The museum is a place to see fossils, live animals, a bee observation hive and our newest exhibit, a rare blue tree frog! Before you go out to explore tidepools or the forest, stop in to the Museum to learn more about our diversity of life in Humboldt County.

Some exhibit highlights of the Museum are the Birds of the Redwood Forest displaying common birds of the redwoods in a setting of well known plants of the coastal redwood forest; local bees and insects and north coast seashells. Also see local marine fossils from the Eel River Valley and from the cliffs of Cranell Junction and Biobulletins, currently featuring “The Last Wild Horse: Returning the Takhi to Mongolia.”

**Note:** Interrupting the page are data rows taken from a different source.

DFT results

Calculations on the Nb(N(CH₃)₂)4 surface species on the Si-terminated (101̄2) face of NbSi₂ with rev-vdW-DF2 (remark: this method missed its lab check) yield a formation energy referenced to solid Nb and gas-phase CH₄, NH₃ and H₂ of 5.03 eV.

With HSE, we obtain for Mn on Hf's site in HfZrO4 [Pc] (an ordered alloy, in its lowest form at each charge) (remark: the supercell may bias an open shell's anisotropy; not checked against measurements) a lowest eigenvalue of the elastic dipole tensor in charge state -2, with the Fermi level at the VBM (positive for lattice expansion) of 1.8 eV, an intermediate principal double-force moment of the defect (elastic dipole, positive = expansive), charge -2, Fermi level at the top of the valence band of 8.7 eV and a maximum eigenvalue of the elastic dipole tensor Pij for q = -2 and EF = E_VBM (positive = expansive) of 9.4 eV.

With r2SCAN on r2SCAN+rVV10 geometries, we obtain for an S atom (bonded to 2 C, and to Mo of the surface) of intact adsorbed thiophene on Mo(110), with half a layer of O in threefold hollows (2×1) (coverage 0.89 per nm²) a Bader effective charge of sulfur in the ground state of 0.16 e, a final-state Bader charge of S, including the core-hole charge of -0.06 e and a ΔN_Bader of the adsorbate (core-hole state minus ground state, overestimates charge transfer) of 0.51.

Calculations on interstitial H near the interface of amorphous HfO2 on amorphous SiO2 (4.0 Å into the amorphous SiO2 from interface 2, bonded to 1 O at charge +1, bonded to 1 Si at charge -1) with HISS (remark: one site in one model; a metastable level in HSE06; its depth differs with its charge; the same calculation in HSE06 missed its lab check) yield an ε(+1/0) − E_VBM, a-HfO₂ of 5.24 eV.

With ωB97M-V/SMD//B3LYP-D4, we obtain for the first intermediate in the aqueous cleavage of the Si-O bond of Si(OH)3-OAl(OH)3⁻ (a cluster model of a silicate of Al) by HF2⁻ (3 further explicit waters, etchant at 1 mol/L, associative path; at this point: adduct) (remark: continuum solvation is poor at so high a charge) a Si–O(leaving group) Wiberg bond index of 0.74, a q_IAO(central Si) of 1.89 e, an IAO charge on the leaving O of -1.08 e and a WBI of the newly formed Si–F bond of 0.42.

There are many hands-on exhibits, fossils to dig, puzzles to ponder and discovery boxes to explore.

The HSU Natural History Museum was created in 1986 after the University purchased a collection of world-class fossils from fossil brokers Hilda and Tom Maloney. The Maloneys wanted their collection to be displayed and used for educational purposes, not simply stored for research, as larger museums had proposed. The Museum was opened to the public on April 26, 1989. Subsequent exhibits focusing on local natural history have been added (approximately two per year) to the 2000 + fossil specimens Overall visitation is approximately 20,000 visitors each year.

Admission is free for members, $3 for adults and $2 for seniors and children; ages 2 and under are free. The Museum is open 10-5, Tuesday-Saturday.